───── EXTRACT TO READ
[GitHub] [spark] c21 commented on a change in pull request #35068: [SPARK-37770][SQL][FOLLOWUP] Implement the ConstantColumnVector for the metadata columns performance improvements

GitBox Tue, 04 Jan 2022 23:47:36 -0800


c21 commented on a change in pull request #35068:
URL: https://github.com/apache/spark/pull/35068#discussion_r778602285




##########
File path: 
sql/core/src/main/java/org/apache/spark/sql/execution/vectorized/ConstantColumnVector.java
##########
@@ -0,0 +1,212 @@
+package org.apache.spark.sql.execution.vectorized;
+
+import org.apache.spark.sql.types.DataType;
+import org.apache.spark.sql.types.Decimal;
+import org.apache.spark.sql.vectorized.ColumnVector;
+import org.apache.spark.sql.vectorized.ColumnarArray;
+import org.apache.spark.sql.vectorized.ColumnarMap;
+import org.apache.spark.unsafe.types.UTF8String;
+
+import java.math.BigDecimal;
+import java.math.BigInteger;
+
+/**
+ * This class adds the constant support to ColumnVector.
+ * It supports all the types and contains put APIs,
+ * which will put the exact same value to all rows.
+ *
+ * Capacity: The vector only stores one copy of the data, and acts as an 
unbounded vector
+ * (get from any row will return the same value)
+ */
+public class ConstantColumnVector extends ColumnVector {

Review comment:
       I am thinking whether we should extend `WritableColumnVector` instead, 
so we can easily leverage constant column vector to represent partition columns.
   
   It seems for partition columns, we are doing copying of same value per row 
([Parquet](https://github.com/apache/spark/blob/master/sql/core/src/main/java/org/apache/spark/sql/execution/datasources/parquet/VectorizedParquetRecordReader.java#L258)
 and 
[ORC](https://github.com/apache/spark/blob/master/sql/core/src/main/java/org/apache/spark/sql/execution/datasources/orc/OrcColumnarBatchReader.java#L171)).
 A future improvement is to use the constant column vector we are introducing 
here to avoid unnecessary operations.
   
   @cloud-fan WDYT?

##########
File path: 
sql/core/src/main/java/org/apache/spark/sql/execution/vectorized/ConstantColumnVector.java
##########
@@ -0,0 +1,212 @@
+package org.apache.spark.sql.execution.vectorized;

Review comment:
       Let's add the Apache license header similar to other files.

##########
File path: 
sql/core/src/main/java/org/apache/spark/sql/execution/vectorized/ConstantColumnVector.java
##########
@@ -0,0 +1,212 @@
+package org.apache.spark.sql.execution.vectorized;
+
+import org.apache.spark.sql.types.DataType;
+import org.apache.spark.sql.types.Decimal;
+import org.apache.spark.sql.vectorized.ColumnVector;
+import org.apache.spark.sql.vectorized.ColumnarArray;
+import org.apache.spark.sql.vectorized.ColumnarMap;
+import org.apache.spark.unsafe.types.UTF8String;
+
+import java.math.BigDecimal;
+import java.math.BigInteger;
+
+/**
+ * This class adds the constant support to ColumnVector.
+ * It supports all the types and contains put APIs,
+ * which will put the exact same value to all rows.
+ *
+ * Capacity: The vector only stores one copy of the data, and acts as an 
unbounded vector
+ * (get from any row will return the same value)
──────────
▸ **WHAT THE TASK ASKS**:
In the review thread on ConstantColumnVector, which class does the reviewer consider extending instead, so that a constant column vector can easily represent partition columns?
───── INFORMATION PROVIDED
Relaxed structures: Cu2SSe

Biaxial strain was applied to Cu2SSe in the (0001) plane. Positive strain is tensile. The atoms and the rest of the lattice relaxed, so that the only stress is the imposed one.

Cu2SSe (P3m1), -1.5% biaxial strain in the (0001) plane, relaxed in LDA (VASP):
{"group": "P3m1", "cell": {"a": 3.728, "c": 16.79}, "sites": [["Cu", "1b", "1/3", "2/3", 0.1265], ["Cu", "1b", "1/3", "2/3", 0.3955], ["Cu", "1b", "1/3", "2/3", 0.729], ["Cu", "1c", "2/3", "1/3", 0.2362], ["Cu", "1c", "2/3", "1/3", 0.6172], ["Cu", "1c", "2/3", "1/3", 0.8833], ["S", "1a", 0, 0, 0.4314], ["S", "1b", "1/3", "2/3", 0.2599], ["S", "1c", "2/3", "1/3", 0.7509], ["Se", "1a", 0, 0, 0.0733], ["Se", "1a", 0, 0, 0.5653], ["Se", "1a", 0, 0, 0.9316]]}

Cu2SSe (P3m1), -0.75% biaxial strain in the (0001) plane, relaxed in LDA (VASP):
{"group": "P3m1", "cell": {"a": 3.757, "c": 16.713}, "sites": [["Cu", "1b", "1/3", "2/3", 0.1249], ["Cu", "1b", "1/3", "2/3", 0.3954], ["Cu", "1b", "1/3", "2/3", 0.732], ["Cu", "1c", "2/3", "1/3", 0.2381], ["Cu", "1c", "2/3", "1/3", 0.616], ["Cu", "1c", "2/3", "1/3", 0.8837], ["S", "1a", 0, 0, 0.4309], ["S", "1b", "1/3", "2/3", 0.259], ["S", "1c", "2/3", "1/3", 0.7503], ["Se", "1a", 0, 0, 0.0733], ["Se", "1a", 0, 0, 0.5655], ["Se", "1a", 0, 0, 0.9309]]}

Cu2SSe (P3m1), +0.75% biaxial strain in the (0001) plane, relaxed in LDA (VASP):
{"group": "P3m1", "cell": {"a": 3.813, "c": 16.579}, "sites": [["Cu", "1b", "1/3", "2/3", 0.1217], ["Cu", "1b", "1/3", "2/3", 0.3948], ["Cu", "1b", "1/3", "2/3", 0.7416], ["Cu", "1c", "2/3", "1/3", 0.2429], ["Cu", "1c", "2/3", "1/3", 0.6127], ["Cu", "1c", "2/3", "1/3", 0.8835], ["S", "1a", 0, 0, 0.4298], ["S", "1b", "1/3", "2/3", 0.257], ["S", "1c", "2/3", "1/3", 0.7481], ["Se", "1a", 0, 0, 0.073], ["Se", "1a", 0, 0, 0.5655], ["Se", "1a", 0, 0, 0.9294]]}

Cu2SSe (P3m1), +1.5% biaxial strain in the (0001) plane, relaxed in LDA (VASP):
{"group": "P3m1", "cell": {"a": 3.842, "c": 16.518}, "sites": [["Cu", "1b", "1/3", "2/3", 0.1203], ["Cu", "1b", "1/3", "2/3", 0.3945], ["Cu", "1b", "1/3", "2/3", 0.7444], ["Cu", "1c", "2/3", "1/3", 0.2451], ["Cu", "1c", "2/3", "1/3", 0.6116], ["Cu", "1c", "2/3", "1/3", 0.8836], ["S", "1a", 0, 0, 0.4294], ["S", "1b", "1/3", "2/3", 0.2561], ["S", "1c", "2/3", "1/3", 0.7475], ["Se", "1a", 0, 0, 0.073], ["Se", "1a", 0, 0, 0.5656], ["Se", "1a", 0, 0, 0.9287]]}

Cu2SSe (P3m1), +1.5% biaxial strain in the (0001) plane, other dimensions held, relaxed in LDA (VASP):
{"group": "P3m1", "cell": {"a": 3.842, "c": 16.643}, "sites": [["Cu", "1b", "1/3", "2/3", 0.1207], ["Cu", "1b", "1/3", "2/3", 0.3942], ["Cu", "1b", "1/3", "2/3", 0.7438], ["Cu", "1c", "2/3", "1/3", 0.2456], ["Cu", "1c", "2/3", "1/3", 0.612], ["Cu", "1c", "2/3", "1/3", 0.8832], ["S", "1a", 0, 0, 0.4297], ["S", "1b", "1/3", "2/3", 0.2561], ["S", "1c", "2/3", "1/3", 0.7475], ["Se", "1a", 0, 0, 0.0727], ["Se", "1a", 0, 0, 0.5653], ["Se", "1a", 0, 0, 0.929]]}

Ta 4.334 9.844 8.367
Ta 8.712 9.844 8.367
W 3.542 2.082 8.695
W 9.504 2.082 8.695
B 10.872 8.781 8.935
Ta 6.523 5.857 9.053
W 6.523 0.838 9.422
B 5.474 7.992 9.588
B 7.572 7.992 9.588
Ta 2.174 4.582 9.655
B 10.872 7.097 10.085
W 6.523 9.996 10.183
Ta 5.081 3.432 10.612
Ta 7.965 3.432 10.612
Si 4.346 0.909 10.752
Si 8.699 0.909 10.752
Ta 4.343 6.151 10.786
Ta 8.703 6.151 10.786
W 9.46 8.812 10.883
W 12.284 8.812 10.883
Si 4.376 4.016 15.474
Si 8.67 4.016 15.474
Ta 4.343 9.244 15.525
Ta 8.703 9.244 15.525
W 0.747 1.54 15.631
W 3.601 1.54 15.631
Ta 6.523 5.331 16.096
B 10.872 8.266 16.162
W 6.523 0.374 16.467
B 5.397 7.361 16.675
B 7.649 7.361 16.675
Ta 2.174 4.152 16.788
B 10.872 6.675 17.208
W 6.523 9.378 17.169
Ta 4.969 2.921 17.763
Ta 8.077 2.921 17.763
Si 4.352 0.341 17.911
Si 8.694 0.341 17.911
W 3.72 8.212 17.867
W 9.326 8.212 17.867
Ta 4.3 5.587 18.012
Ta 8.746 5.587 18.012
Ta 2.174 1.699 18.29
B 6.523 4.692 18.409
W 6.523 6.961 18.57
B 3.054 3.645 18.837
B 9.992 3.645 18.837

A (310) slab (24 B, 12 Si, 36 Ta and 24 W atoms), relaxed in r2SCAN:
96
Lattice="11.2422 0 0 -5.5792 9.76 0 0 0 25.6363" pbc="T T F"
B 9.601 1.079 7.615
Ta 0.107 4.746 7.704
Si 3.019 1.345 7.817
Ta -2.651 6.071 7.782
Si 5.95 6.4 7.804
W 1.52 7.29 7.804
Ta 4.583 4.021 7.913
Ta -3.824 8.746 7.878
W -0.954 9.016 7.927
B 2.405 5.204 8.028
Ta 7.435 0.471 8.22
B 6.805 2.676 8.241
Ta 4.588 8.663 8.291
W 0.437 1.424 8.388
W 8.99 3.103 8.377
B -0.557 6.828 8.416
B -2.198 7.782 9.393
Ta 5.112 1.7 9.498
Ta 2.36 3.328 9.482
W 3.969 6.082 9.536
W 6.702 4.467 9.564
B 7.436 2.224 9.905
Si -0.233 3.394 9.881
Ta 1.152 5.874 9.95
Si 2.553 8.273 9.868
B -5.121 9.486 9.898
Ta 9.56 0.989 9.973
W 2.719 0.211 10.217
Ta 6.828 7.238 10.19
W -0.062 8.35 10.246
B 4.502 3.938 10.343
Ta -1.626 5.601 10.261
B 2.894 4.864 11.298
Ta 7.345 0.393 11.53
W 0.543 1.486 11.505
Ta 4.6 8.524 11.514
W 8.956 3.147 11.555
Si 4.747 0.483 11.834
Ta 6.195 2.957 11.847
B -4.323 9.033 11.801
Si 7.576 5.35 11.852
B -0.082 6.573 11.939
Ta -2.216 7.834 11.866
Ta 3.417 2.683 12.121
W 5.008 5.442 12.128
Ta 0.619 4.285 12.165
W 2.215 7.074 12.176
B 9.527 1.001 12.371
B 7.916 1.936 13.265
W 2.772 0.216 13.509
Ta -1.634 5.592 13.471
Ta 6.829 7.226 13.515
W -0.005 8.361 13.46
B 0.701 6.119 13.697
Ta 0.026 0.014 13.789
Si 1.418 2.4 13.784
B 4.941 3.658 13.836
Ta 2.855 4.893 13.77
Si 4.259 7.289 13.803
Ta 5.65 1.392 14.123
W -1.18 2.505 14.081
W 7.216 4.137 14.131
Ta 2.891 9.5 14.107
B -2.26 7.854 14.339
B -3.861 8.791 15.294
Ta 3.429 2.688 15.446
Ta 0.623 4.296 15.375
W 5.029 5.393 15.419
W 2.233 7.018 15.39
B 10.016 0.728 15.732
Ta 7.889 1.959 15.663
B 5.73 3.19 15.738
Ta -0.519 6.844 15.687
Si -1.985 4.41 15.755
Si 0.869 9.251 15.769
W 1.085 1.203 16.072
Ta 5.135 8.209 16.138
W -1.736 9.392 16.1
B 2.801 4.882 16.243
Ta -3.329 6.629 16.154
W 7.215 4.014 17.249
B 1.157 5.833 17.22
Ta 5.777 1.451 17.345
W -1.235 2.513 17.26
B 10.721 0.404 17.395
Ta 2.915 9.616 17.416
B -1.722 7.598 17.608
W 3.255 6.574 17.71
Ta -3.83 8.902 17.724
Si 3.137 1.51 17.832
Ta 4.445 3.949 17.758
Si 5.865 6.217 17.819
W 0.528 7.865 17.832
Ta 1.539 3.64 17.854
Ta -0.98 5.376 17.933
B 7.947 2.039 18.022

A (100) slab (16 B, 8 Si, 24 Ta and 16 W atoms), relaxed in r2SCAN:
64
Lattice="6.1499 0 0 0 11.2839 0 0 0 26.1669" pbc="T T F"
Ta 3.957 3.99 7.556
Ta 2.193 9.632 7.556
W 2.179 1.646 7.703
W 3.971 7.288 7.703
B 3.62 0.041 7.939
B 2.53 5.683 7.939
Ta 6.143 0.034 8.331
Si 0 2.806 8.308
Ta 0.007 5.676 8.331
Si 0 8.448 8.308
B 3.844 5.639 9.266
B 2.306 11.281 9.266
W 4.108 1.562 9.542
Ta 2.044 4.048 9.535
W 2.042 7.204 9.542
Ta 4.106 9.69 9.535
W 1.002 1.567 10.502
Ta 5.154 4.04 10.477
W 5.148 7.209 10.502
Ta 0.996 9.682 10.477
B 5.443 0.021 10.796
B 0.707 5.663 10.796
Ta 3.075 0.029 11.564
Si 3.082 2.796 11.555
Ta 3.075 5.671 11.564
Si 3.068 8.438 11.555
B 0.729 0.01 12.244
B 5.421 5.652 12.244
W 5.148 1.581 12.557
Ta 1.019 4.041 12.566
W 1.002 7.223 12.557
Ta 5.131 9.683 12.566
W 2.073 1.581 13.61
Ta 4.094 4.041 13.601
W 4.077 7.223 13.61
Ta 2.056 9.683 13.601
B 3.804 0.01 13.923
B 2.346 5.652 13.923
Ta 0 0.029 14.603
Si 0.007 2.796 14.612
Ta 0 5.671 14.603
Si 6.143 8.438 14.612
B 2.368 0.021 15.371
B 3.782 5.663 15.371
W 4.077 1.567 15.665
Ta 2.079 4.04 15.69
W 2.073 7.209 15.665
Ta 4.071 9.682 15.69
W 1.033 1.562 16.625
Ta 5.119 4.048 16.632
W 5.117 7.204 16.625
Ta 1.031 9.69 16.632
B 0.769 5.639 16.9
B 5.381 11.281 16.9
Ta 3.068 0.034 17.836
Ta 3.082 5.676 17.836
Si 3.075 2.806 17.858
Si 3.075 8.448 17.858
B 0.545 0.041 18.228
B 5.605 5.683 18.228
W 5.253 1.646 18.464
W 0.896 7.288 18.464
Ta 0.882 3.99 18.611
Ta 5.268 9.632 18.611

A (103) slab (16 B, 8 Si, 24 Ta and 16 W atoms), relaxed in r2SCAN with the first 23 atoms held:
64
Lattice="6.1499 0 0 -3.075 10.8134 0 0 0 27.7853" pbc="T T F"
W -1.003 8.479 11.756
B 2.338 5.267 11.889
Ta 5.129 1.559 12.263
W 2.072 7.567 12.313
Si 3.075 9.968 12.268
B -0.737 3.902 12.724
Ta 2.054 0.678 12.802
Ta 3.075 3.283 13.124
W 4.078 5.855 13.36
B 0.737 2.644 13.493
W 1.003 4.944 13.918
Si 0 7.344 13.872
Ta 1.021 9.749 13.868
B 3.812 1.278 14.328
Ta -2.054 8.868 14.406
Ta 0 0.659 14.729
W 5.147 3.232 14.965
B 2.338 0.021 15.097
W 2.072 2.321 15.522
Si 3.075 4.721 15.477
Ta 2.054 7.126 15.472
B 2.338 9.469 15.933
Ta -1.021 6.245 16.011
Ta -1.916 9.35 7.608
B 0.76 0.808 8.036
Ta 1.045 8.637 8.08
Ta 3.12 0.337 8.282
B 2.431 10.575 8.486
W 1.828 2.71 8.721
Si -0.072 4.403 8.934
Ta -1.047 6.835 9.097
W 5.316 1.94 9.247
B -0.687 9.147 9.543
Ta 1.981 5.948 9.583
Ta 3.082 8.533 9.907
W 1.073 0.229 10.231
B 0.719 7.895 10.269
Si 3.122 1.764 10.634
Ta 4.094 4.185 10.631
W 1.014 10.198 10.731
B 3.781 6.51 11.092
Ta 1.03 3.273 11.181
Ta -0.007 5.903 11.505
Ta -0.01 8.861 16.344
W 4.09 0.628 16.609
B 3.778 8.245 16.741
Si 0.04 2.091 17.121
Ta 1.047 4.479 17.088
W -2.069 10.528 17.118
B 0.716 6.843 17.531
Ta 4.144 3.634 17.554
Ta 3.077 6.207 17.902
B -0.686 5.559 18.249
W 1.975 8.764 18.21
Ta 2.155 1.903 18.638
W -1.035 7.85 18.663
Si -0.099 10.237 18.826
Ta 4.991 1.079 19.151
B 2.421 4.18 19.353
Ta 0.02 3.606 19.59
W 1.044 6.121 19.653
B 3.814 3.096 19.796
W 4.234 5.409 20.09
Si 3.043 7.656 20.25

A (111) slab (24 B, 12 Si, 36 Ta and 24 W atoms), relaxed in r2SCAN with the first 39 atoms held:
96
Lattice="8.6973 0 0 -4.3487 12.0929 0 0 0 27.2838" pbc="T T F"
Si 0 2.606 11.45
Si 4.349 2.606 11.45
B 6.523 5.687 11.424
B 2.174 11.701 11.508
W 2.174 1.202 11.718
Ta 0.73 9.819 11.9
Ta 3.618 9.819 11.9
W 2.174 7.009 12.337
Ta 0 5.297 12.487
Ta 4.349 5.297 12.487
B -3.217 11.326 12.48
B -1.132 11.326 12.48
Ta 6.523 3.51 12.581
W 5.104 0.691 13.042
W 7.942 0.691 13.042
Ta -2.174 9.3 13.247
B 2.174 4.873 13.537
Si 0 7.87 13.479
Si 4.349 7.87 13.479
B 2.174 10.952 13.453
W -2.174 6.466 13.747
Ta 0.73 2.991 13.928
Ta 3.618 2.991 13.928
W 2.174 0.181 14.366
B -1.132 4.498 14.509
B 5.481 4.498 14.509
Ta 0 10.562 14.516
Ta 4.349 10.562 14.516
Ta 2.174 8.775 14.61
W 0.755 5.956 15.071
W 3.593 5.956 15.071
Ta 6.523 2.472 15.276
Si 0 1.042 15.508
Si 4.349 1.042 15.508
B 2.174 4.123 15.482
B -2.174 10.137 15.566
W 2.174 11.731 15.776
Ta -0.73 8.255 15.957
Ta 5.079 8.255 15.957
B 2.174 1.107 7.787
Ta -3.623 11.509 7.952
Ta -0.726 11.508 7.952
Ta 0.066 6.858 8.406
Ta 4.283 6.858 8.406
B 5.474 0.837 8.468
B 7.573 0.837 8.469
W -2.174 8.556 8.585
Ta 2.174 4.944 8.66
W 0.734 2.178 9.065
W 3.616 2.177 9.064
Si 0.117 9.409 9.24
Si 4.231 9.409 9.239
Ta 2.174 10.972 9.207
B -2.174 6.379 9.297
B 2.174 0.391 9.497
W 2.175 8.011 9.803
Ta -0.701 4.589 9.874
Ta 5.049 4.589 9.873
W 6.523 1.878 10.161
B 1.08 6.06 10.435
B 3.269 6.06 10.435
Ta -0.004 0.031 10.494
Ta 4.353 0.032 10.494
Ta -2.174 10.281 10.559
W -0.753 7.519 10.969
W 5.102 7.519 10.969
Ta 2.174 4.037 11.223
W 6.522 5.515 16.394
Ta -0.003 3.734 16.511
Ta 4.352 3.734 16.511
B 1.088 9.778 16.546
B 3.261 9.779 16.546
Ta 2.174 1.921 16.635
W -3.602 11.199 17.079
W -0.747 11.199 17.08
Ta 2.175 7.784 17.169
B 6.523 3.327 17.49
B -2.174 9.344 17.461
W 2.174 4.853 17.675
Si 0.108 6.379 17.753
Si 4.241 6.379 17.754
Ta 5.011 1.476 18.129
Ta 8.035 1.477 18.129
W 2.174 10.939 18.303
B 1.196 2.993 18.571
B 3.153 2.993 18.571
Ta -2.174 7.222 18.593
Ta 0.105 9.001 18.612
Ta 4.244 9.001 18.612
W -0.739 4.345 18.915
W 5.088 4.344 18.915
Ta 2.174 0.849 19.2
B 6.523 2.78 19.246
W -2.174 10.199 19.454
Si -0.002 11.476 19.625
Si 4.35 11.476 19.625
──────────
▸ **RESULT OF THE TASK**:
`WritableColumnVector`